A Montana tow company says its insurer let a trucker default, then ducked the $377,660 bill.
Iron Horse Towing has hauled Intact Insurance and Atlantic Specialty Insurance Company into federal court, asking a judge to rule that the carriers must pay a default judgment their own policyholder abandoned. The complaint, filed June 10, 2026 in the US District Court for the District of Montana, is a classic duty-to-defend fight - and the admissions Iron Horse attributes to the insurer are what give it teeth.
The story, as the complaint tells it, starts on December 8, 2023, when a trucking company called Destiny Motor Freight allegedly crashed its tractor-trailer on Interstate 90 in Granite County, Montana. The Montana Highway Patrol called in Iron Horse to clean up, tow and store the wreck - work the company says state law requires it to keep at a locked, staffed facility.
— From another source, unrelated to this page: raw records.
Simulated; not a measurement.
{"formula": "BiCuSF2", "space_group": "Cmcm", "property": "relaxed structure and formation energy", "method": {"name": "r²SCAN", "program": "dft", "known_error": "On oxides and halides in our tests, it missed measured formation enthalpies by 0.07 eV per atom and volumes by 1% on average. Its competing phases and elements may have used any of our builds. Put on one zero, their energies agreed within 0.13 meV per atom in nine of ten, but about one magnetic run in fifty ended in another state."}, "notes": ["A learned potential took the relaxation's first steps, and DFT finished it. No distortion of lower symmetry was looked for, except any that an order of spins or orbitals brings, so the crystal may be unstable against one.", "The values with spin–orbit coupling rest on a further run, with no atom moved. All the others leave it out. In our tests on four compounds of Pb, formation energies lay 0.12 eV per atom below measured enthalpies on average without the coupling, and 0.03 below with it.", "The hull is built from a list of measured and predicted phases of these elements, in the same method. Most of those were relaxed by a learned potential and then loosely by DFT, which in a few left the potential's cell as it was.", "In our tests the cohesive energies of 22 transition metals missed by 0.4 eV per atom on average, and a compound carries its elements' errors in proportion.", "Without spin–orbit coupling, which lowers free atoms of Tl, Pb, Bi and Po, the cohesive energy is too high.", "Our list of phases has no other structure of this formula, so none was compared.", "r²SCAN puts Cu's and Ag's filled d levels too high, so such a compound's gap is typically 1 to 2 eV too narrow, and can close.", "With spin–orbit coupling a gap in r²SCAN is usually too narrow, so it needn't be nearer the real one than the gap without."], "values": {"formation_energy_eV_per_atom": -1.461, "energy_above_hull_meV_per_atom": 72, "cohesive_energy_eV_per_atom": 3.64, "band_gap_eV": 1.91, "gap_is_direct": false, "least_direct_gap_eV": 2.08, "density_g_per_cm3": 6.43, "volume_Å3_per_atom": 17.69, "magnetic_order": "none", "formation_energy_with_spin_orbit_eV_per_atom": -1.368, "band_gap_with_spin_orbit_eV": 1.58, "least_direct_gap_with_spin_orbit_eV": 1.77, "dimensions_of_bonding": 3, "is_polar": false, "nearest_neighbours_Å": {"Cu–S": 2.12, "Bi–F": 2.35}, "neighbours": {"Bi": "6 F (2 at 2.35 and 4 at 2.55 Å) and 2 S at 2.73 Å", "Cu": "2 S at 2.12 Å (180° apart)", "S": "2 Cu at 2.12 Å (118° apart) and 2 Bi at 2.73 Å", "F": "3 Bi (1 at 2.35 and 2 at 2.55 Å)"}, "shortest_distances_of_other_pairs_Å": {"Cu–Cu": 3.63, "Bi–Cu": 3.76, "Bi–Bi": 3.86}, "lowest_mixture_of_other_formulas": [{"formula": "BiF3", "space_group": "Pnma", "share_of_atoms": 0.533, "formation_energy_eV_per_atom": -2.612, "structure_is_from": "the Materials Project"}, {"formula": "BiCuS2", "space_group": "Pnma", "share_of_atoms": 0.267, "formation_energy_eV_per_atom": -0.361, "structure_is_from": "the Materials Project"}, {"formula": "Cu3S2", "space_group": "P-42_1m", "share_of_atoms": 0.167, "formation_energy_eV_per_atom": -0.267, "structure_is_by_analogy": true}, {"formula": "Cu", "share_of_atoms": 0.033}], "energy_above_that_mixture_meV_per_atom": 72}, "structure": {"cell": {"a": 3.864, "b": 12.629, "c": 7.251}, "sites": [["Bi", "4c", 0, 0.2607, 0.25], ["Cu", "4a", 0, 0, 0], ["S", "4c", 0, 0.913, 0.25], ["F", "8f", 0, 0.3142, 0.5604]], "relaxed_in": "r²SCAN", "before_relaxation": {"source": "a calculated one from the Open Quantum Materials Database", "space_group": "Cmcm", "cell": {"a": 3.812, "b": 12.289, "c": 7.362}, "sites": [["Bi", "4c", 0, 0.2574, 0.25], ["Cu", "4a", 0, 0, 0], ["S", "4c", 0, 0.9149, 0.25], ["F", "8f", 0, 0.3183, 0.561]]}}, "notes_on_the_results": {"notes": ["Through its 2 S and 6 F, Bi shares faces with 2 Bi, and edges with 4 Bi. That count leaves out Cu.", "The formation energy is relative to rhombohedral Bi, fcc Cu, orthorhombic S₈ and F₂ molecules.", "No moments survive from a start with parallel spins.", "The band gap is indirect, from Γ to the zone-boundary point k = (0, 1, 0). The least direct gap lies at the zone-boundary point k = (0, 1, 0). Here k is in the reciprocal axes of the conventional cell."]}, "run_times": {"relaxation_and_ground_state": ["The learned potential PET-MAD, first guess at the structure, which DFT may not use (10 atoms): 10 s on 4 vCPUs (AMD EPYC).", "r²SCAN single point, 2 runs (10 atoms): 4 s (45 k-points) and 7 s (48 k-points, spin-polarised) on 4 vCPUs (AMD EPYC).", "r²SCAN relaxation (10 atoms, 48 k-points, 8 steps): 12 s on 4 vCPUs (AMD EPYC).", "r²SCAN relaxation (10 atoms, 240 k-points, 2 steps): 4 s on 16 vCPUs (AMD EPYC).", "r²SCAN single point with band energies, 2 runs (10 atoms, 48 k-points): 7 s (bands at 81 k-points) and 7 s (bands at 19 k-points) on 4 vCPUs (AMD EPYC).", "r²SCAN+SOC single point with band energies (10 atoms, 45 k-points, bands at 10 k-points): 12 s on 4 vCPUs (AMD EPYC).", "r²SCAN+SOC single point with band energies (10 atoms, 45 k-points, with a search for the band edges over many further k-points): 8 s on 16 vCPUs (AMD EPYC).", "Together these used 7.1 vCPU-minutes."]}}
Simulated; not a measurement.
{"formula": "CdSbS2Cl", "space_group": "Pnma", "property": "point defect", "of": {"defect": "In on Cd's site"}, "method": {"name": "r²SCAN supercell at one k-point, searched from several starting structures in PBEsol, corrected for its size, and set against HSE06's band edges", "program": "VASP 6.6.1, with our DFT code for the band edges and the permittivity, and pydefect 0.10.1 for the correction"}, "notes": ["Charges from +1 to −1 were calculated, in a supercell of 60 atoms whose images lie 9.7 Å apart. There, at one mean-value k-point, away from Γ, VASP relaxed eleven defect structures with PBEsol, and then, with r²SCAN, the best at each charge that the defect held. A relaxation stops, often at its first step in the second functional, once it is predicted to gain under 4 meV more in the first or 8 meV in the second, and that gain is counted. One that runs out of steps may have up to 50 meV left. The size correction (after Kumagai and Oba) uses a static permittivity of 14 to 63 by axis.", "The remaining notes are on the crystal's structure and ground state.", "The gap in r²SCAN is typically 20 to 30% too narrow, by our tests."], "caution": "Some of these results are doubtful; see the notes after them.", "structure": {"cell": {"a": 9.689, "b": 3.923, "c": 12.589}, "sites": [["Cd", "4c", -0.0029, 0.25, 0.2321], ["Sb", "4c", 0.316, 0.25, 0.9654], ["S", "4c", 0.0516, 0.25, 0.6104], ["S", "4c", 0.2392, 0.25, 0.3324], ["Cl", "4c", 0.431, 0.25, 0.6084]], "relaxed_in": "r²SCAN", "starting_structure": "a measured one from the Crystallography Open Database"}, "values": {"host_band_gap_eV": 2.41, "stable_charges": null, "transition_levels": [{"charges": "+1/0", "above_valence_band_eV": null, "below_conduction_band_eV": null}, {"charges": "0/-1", "above_valence_band_eV": null, "below_conduction_band_eV": null}], "formation_energy_with_fermi_level_at_valence_band_top_eV": {"+1": -1.33, "0": null, "-1": 3.08}, "formation_energy_with_fermi_level_in_mid_gap_eV": null, "growth_for_these_energies": {"favours_the_defect": "most", "chemical_potentials_from_elements_at_0_K_eV": {"In": -1.23, "Cd": -1.2}, "in_equilibrium_with": ["elemental Sb", "solid CdCl₂ from the Materials Project", "solid CdIn₂S₄ from the Materials Project", "solid InSb₂S₄Cl from the Materials Project"]}, "unpaired_electrons": {"+1": 0, "0": 1, "-1": 0}}, "ground_state": {"method": "r²SCAN", "program": "our DFT code", "energy_above_hull_meV_per_atom": 0, "magnetic_order": "none"}, "notes_on_the_results": {"notes": ["Aligned by the mean electrostatic potential, HSE06's valence-band top lies 0.32 eV below r²SCAN's, and its conduction-band bottom 0.15 eV above r²SCAN's, whose gap is 1.94 eV with the supercell's settings. These values leave out spin–orbit coupling, which narrows the ground state's gap by 0.06 eV. Unless it is said below, a deep level stays put while those edges move, so its depth changes by that edge's shift.", "At a charge of +1, it has 2 Cl at 2.54 Å and 4 S at 2.58 to 2.69 Å, where Cd had 2 Cl at 2.60 Å and 4 S at 2.63 to 2.83 Å. At a charge of −1, it has 2 Cl at 2.84 Å and 4 S at 2.88 to 3.13 Å, where Cd had 2 Cl at 2.60 Å and 4 S at 2.63 to 2.83 Å, and lies 0.3 Å off the site. At a charge of 0 the defect has the localised electron. 42% of its orbital is on one In, with 15% in all on two S and 13% in all on two Cl nearby. The In's 2 bonds to Cl, of 2.54 Å, lengthen by 0.13 Å, and its 4 bonds to S, of 2.58 to 2.69 Å, lengthen by between 0.12 and 0.21 Å.", "The following capture's numbers are only for information, and aren't settled, since the energy of one of its two charges isn't. At a charge of 0 the defect can capture a hole from the valence-band top, which frees 2.16 eV. The atoms then move, by 3.5 amu^½ Å in mass-weighted distance, and give 0.69 eV to phonons, so the emission peaks at 1.47 eV. Of that relaxation, 0.18 eV is the correction for the cell's size, mostly for the ions' polarisation beyond it. The motion and its forces are only those within the cell. By the forces that set off that motion, the phonons' mean energy is 27 meV, and so the Huang–Rhys factor is 25. That makes the band 0.32 eV wide at half its height in the cold, and 0.47 eV at 300 K. The two states' parabolas cross 0.78 eV up, which is the classical barrier to capture without light. Any error in HSE06's gap passes into these energies.", "At a charge of 0 the electron is loosely trapped. In our tests such ones came out up to 1.1 eV deeper than in HSE06, so that charge's energy and levels aren't settled. That charge may be the lowest in mid-gap, so the energy there isn't settled.", "These numbers aren't settled, and are only for information. The charges that came out stable are +1, 0 and −1. With the Fermi level at the valence-band top, the formation energy came out at 0.83 eV at a charge of 0. A localised carrier's energy is from an orbital of the distorted cell without it, and moves with its band edge from r²SCAN to HSE06. Counted from the valence-band top, the runs put the level (+1/0) at 2.16 eV and the level (0/−1) at 2.25 eV. In mid-gap the formation energy came out at −0.13 eV.", "Cl₂ is taken as no richer than at 1000 K and 1 bar, and all else is at 0 K. With the Fermi level less than 1.33 eV above the valence-band top its energy is below zero, so it would form until it had pushed the Fermi level back.", "Only the nearest neighbours are listed, so longer bonds may be left out. HSE06 often makes so wide a gap too narrow, by a few tenths of an eV or, in the widest, by over 2 eV, so levels may lie further from one edge or both than is given, and one just inside the true gap may be missed. The edges' error also passes into the formation energies of charged states, and of those with a shallow or localised carrier."], "on_the_method": {"known_error": "Twenty donors' levels were 0.15 eV from measured ones on average, but the seven deeper than 0.1 eV were 0.4 off and the worst 1.4; formation energies were 0.5 eV off for Schottky and Frenkel pairs, nearly all in halides, and a like calculation of neutral oxygen vacancies was 0.8 eV off."}}, "run_times": {"this_property": ["Our DFT code, r²SCAN single point, 2 runs (20 atoms): 15 s (20 k-points) and 27 s (84 k-points) on 4 vCPUs (AMD EPYC).", "Our DFT code, HSE06 single point with band energies (20 atoms, 24 k-points, bands at 3 k-points): 2.1 min on 32 vCPUs (AMD EPYC).", "Our DFT code, r²SCAN single point with band energies (20 atoms, 48 k-points, bands at 4 k-points): 20 s on 4 vCPUs (AMD EPYC).", "Our DFT code, r²SCAN DFPT Γ-point phonons, permittivity and Born charges with their ground state (20 atoms, 40 k-points, further k-points of its own for the field's response): 2.2 min on 16 vCPUs (AMD EPYC).", "pydefect, finite-size charge corrections, 17 runs: 2 to 4 s each on 4 vCPUs (AMD EPYC), summing to 44 s.", "Its runs, timed or not, include those on the perfect crystal, and any on an element, but not those behind its hull of competing phases."]}}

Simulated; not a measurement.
{"formula": "C7H8N2O2", "space_group": "Cc", "property": "relaxed structure and formation energy", "method": {"name": "r²SCAN+rVV10", "program": "dft", "known_error": "On molecular and organic crystals with hydrogen in our tests, none with a Hubbard U, it put 14 formation energies 0.1 eV per atom below their measured enthalpies, and made volumes 5% too small, on average. Its competing phases and elements may have used any of our builds. Put on one zero, their energies agreed within 0.13 meV per atom in nine of ten, but about one magnetic run in fifty ended in another state."}, "notes": ["The hull is built from a list of measured and predicted phases of these elements, in the same method. Most of those were relaxed by a learned potential and then loosely by DFT, which in a few left the potential's cell as it was.", "The formation energy leaves out zero-point energy, which matters with so much hydrogen, and in our tests those of compounds rich in N–H bonds lay 0.06 to 0.19 eV per atom below their measured enthalpies.", "The cohesive energy is relative to free atoms, and not to free molecules.", "An organic compound can lie far above the hull and still keep, since its bonds change only over high barriers.", "The groups are judged by their atoms' distances, and leave out bonds to metals.", "A label such as C1 counts that element's sites, in the structure's order.", "The formation energy is relative to graphite, H₂ molecules, O₂ molecules and N₂ molecules.", "Our list of phases has no other structure of this formula, so none was compared.", "In a crystal of molecules, the gap in r²SCAN+rVV10 was typically 35 to 45% narrower than by G₀W₀ in our tests."], "values": {"formation_energy_eV_per_atom": -0.145, "energy_above_hull_meV_per_atom": 315, "cohesive_energy_eV_per_atom": 4.77, "band_gap_eV": 2.04, "gap_is_direct": true, "least_direct_gap_eV": 2.04, "density_g_per_cm3": 1.53, "volume_Å3_per_atom": 8.71, "magnetic_order": "none", "covalent_groups_of_non_metals_per_formula_unit": {"C7H8N2O2": 1}, "dimensions_of_bonding": 0, "is_polar": true, "nearest_neighbours_Å": {"H–N": 1.01, "C–H": 1.08, "O–N": 1.25, "C–N": 1.34, "C–C": 1.37}, "neighbours": {"C1 and C6": "2 C at 1.40 to 1.42 Å and 1 N at 1.34 to 1.41 Å", "C2, C3 and C4": "1 H at 1.08 Å and 2 C at 1.37 to 1.42 Å (C–C–C 119 to 121°)", "C5": "3 C (1 at 1.38, 1 at 1.42 and 1 at 1.49 Å)", "C7": "3 H (2 at 1.09 and 1 at 1.10 Å) and 1 C at 1.49 Å", "H1": "1 N at 1.02 Å, facing 1 O at 1.97 Å (N–H···O 173°)", "H2, H3, H4, H5, H6 and H8": "1 C at 1.08 to 1.10 Å", "H7": "1 N at 1.01 Å, facing 1 O at 2.19 Å (N–H···O 145°)", "O1 and O2": "1 N at 1.25 Å", "N1": "2 O at 1.25 Å (121° apart) and 1 C at 1.41 Å", "N2": "2 H at 1.01 and 1.02 Å (117° apart) and 1 C at 1.34 Å"}, "lowest_mixture_of_other_formulas": [{"formula": "NH3·H2O", "space_group": "Pbca", "share_of_atoms": 0.368, "formation_energy_eV_per_atom": -0.675}, {"formula": "C", "share_of_atoms": 0.342}, {"formula": "NH4CH2O2N", "space_group": "Ibam", "share_of_atoms": 0.289, "formation_energy_eV_per_atom": -0.731, "structure_is_from": "the Materials Project"}], "energy_above_that_mixture_meV_per_atom": 315}, "measured": ["Measured at 150 K: a = 10.807 Å, b = 11.630 Å, c = 7.611 Å and β = 130.58° (Ferguson et al., Acta Crystallographica C, 2001; COD 2011827). The relaxed volume is 8.9% smaller. In the measured cell, the relaxed fractional coordinates put every atom but H within 0.09 Å of its measured place, and every H within 0.28 Å. A measured place of H is often rough, above all where it was found with X-rays, which hardly see H and put it too near the atom that it is bonded to.", "Measured: optical gap 2.49 eV (powder, diffuse reflectance).", "Measured: volume 9.56 Å³/atom (150 K, diffraction)."], "structure": {"cell": {"a": 10.573, "b": 11.379, "c": 7.262, "beta": 130.73}, "sites": [["C", "4a", 0, 0.0065, 0], ["C", "4a", 0.026, 0.1146, 0.5061], ["C", "4a", 0.1253, 0.0868, 0.0703], ["C", "4a", 0.1745, 0.1542, 0.5778], ["C", "4a", 0.2755, 0.0487, 0.1432], ["C", "4a", 0.3014, 0.0744, 0.6457], ["C", "4a", 0.4098, 0.1328, 0.2162], ["H", "4a", 0.0399, 0.4385, 0.263], ["H", "4a", 0.1034, 0.18, 0.0667], ["H", "4a", 0.1968, 0.2477, 0.5837], ["H", "4a", 0.3683, 0.2231, 0.1964], ["H", "4a", 0.4466, 0.1206, 0.1075], ["H", "4a", 0.4292, 0.325, 0.9563], ["H", "4a", 0.4538, 0.2009, 0.6868], ["H", "4a", 0.5232, 0.1192, 0.4058], ["O", "4a", 0.2354, 0.4742, 0.8573], ["O", "4a", 0.3232, 0.3456, 0.4247], ["N", "4a", 0.3464, 0.453, 0.4245], ["N", "4a", 0.4464, 0.1154, 0.7165]], "relaxed_in": "r²SCAN+rVV10", "before_relaxation": {"source": "a measured one from the Crystallography Open Database", "space_group": "Cc", "cell": {"a": 10.807, "b": 11.63, "c": 7.611, "beta": 130.58}, "sites": [["C", "4a", 0, 0.0039, 0], ["C", "4a", 0.0259, 0.1134, 0.5061], ["C", "4a", 0.1205, 0.0836, 0.066], ["C", "4a", 0.1728, 0.151, 0.5758], ["C", "4a", 0.268, 0.0464, 0.1359], ["C", "4a", 0.2955, 0.073, 0.6411], ["C", "4a", 0.3994, 0.13, 0.2057], ["H", "4a", 0.0154, 0.434, 0.2524], ["H", "4a", 0.1012, 0.1618, 0.0628], ["H", "4a", 0.191, 0.2295, 0.5796], ["H", "4a", 0.3587, 0.2071, 0.1781], ["H", "4a", 0.4319, 0.1157, 0.1165], ["H", "4a", 0.4455, 0.3343, 0.9639], ["H", "4a", 0.4553, 0.1861, 0.7168], ["H", "4a", 0.4916, 0.1206, 0.3672], ["O", "4a", 0.2424, 0.473, 0.8683], ["O", "4a", 0.3247, 0.3518, 0.4247], ["N", "4a", 0.3474, 0.4558, 0.4267], ["N", "4a", 0.4397, 0.1133, 0.7121]]}}, "notes_on_the_results": {"notes": ["DFT reaches this structure both by itself and after a learned potential has taken the relaxation's first steps. No distortion of lower symmetry was looked for, except any that an order of spins or orbitals brings, so the crystal may be unstable against one.", "Its volume ends 9% smaller than in the measured structure from which it began. The calculation leaves out thermal and zero-point expansion.", "The strongest bonds, judged by their lengths, form separate C₇H₈O₂N₂ groups, and the shortest contact between those is H–O at 1.97 Å. Between atoms other than H it is O–N at 2.98 Å.", "No moments survive from a start with parallel spins.", "The band gap is direct, at a point near k = (0.72, 0, −0.26). The conduction bands are as low at the zone-boundary point k = (0.5, 0.5, 0), to within 0.01 eV. Here k is in the reciprocal axes of the conventional cell."]}, "run_times": {"relaxation_and_ground_state": ["The learned potential PET-MAD, first guess at the structure, which DFT may not use (38 atoms): 24 s on 4 vCPUs (Intel Xeon).", "r²SCAN+rVV10 single point, 2 runs (38 atoms, 3×3×3 k-mesh, spin-polarised): 11 to 22 s each on 16 vCPUs (Intel Xeon).", "r²SCAN+rVV10 relaxation, 4 runs (38 atoms): from 8 s (32 k-points, 2 steps) to 28 s (3×3×3 k-mesh, 13 steps) on 16 vCPUs, summing to 65 s.", "r²SCAN+rVV10 single point with band energies, 2 runs (38 atoms, 32 k-points): 15 s (bands at 53 k-points) and 27 s (bands at 75 k-points) on 16 vCPUs.", "Together these used 39 vCPU-minutes."]}}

Iron Horse says it phoned the insurer the next day and was told the company "will not let a third party start a claim for Destiny Motor Freight." Its lawyers tried again through January and February 2024, the filing says, but the insurer stayed "essentially non-responsive for nearly two months."
So Iron Horse sued Destiny in state court on May 10, 2024. Destiny never appeared. On October 8, 2025, the court entered a default judgment of $377,660.00, with interest at Montana's statutory rate.
This is where it gets pointed for claims professionals. The complaint alleges that on March 2, 2026, a company representative called Iron Horse's counsel, said the claim had been handled improperly by the original adjuster, and admitted the carrier "were aware [of the claim] and did not provide a defense for that [lawsuit]." According to the filing, the representative also said the insurer "were the first-party carrier. We cannot ignore a statement of claim. We have to protect everyone."
The next day, the complaint says, a claims manager emailed to acknowledge Destiny had third-party liability coverage with an MCS-90 endorsement, but argued it didn't reach towing and storage claims.
That endorsement is the crux. A federally required attachment on interstate trucking policies, it commits the insurer, in wording Iron Horse quotes, to "pay, within the limits of liability described herein, any final judgment recovered against the insured for public liability resulting from negligence in the operation, maintenance or use of motor vehicles…" The complaint points out the MCS-90 defines "Property Damage" as "damage to or loss of use of tangible property" - exactly what Iron Horse claims it lost.
The underlying policy, number CFA319404831, ran from February 23, 2023 to December 29, 2023 and carried up to $750,000 in coverage, the complaint says.
Iron Horse's pitch is straightforward: an insurer on notice of a potentially covered claim has to defend, and skipping that can waive its defenses and stick it with the judgment. It also argues the MCS-90 works like a surety - applying "even if" the claim isn't otherwise covered.
The takeaway for carriers and claims teams is blunt. The complaint describes notices that went unanswered, an internal admission that nobody defended the insured, and a judgment that swelled while the file sat idle. Whether a judge sees it the same way is the open question.
These remain allegations. They have not been tested in court and no court has ruled.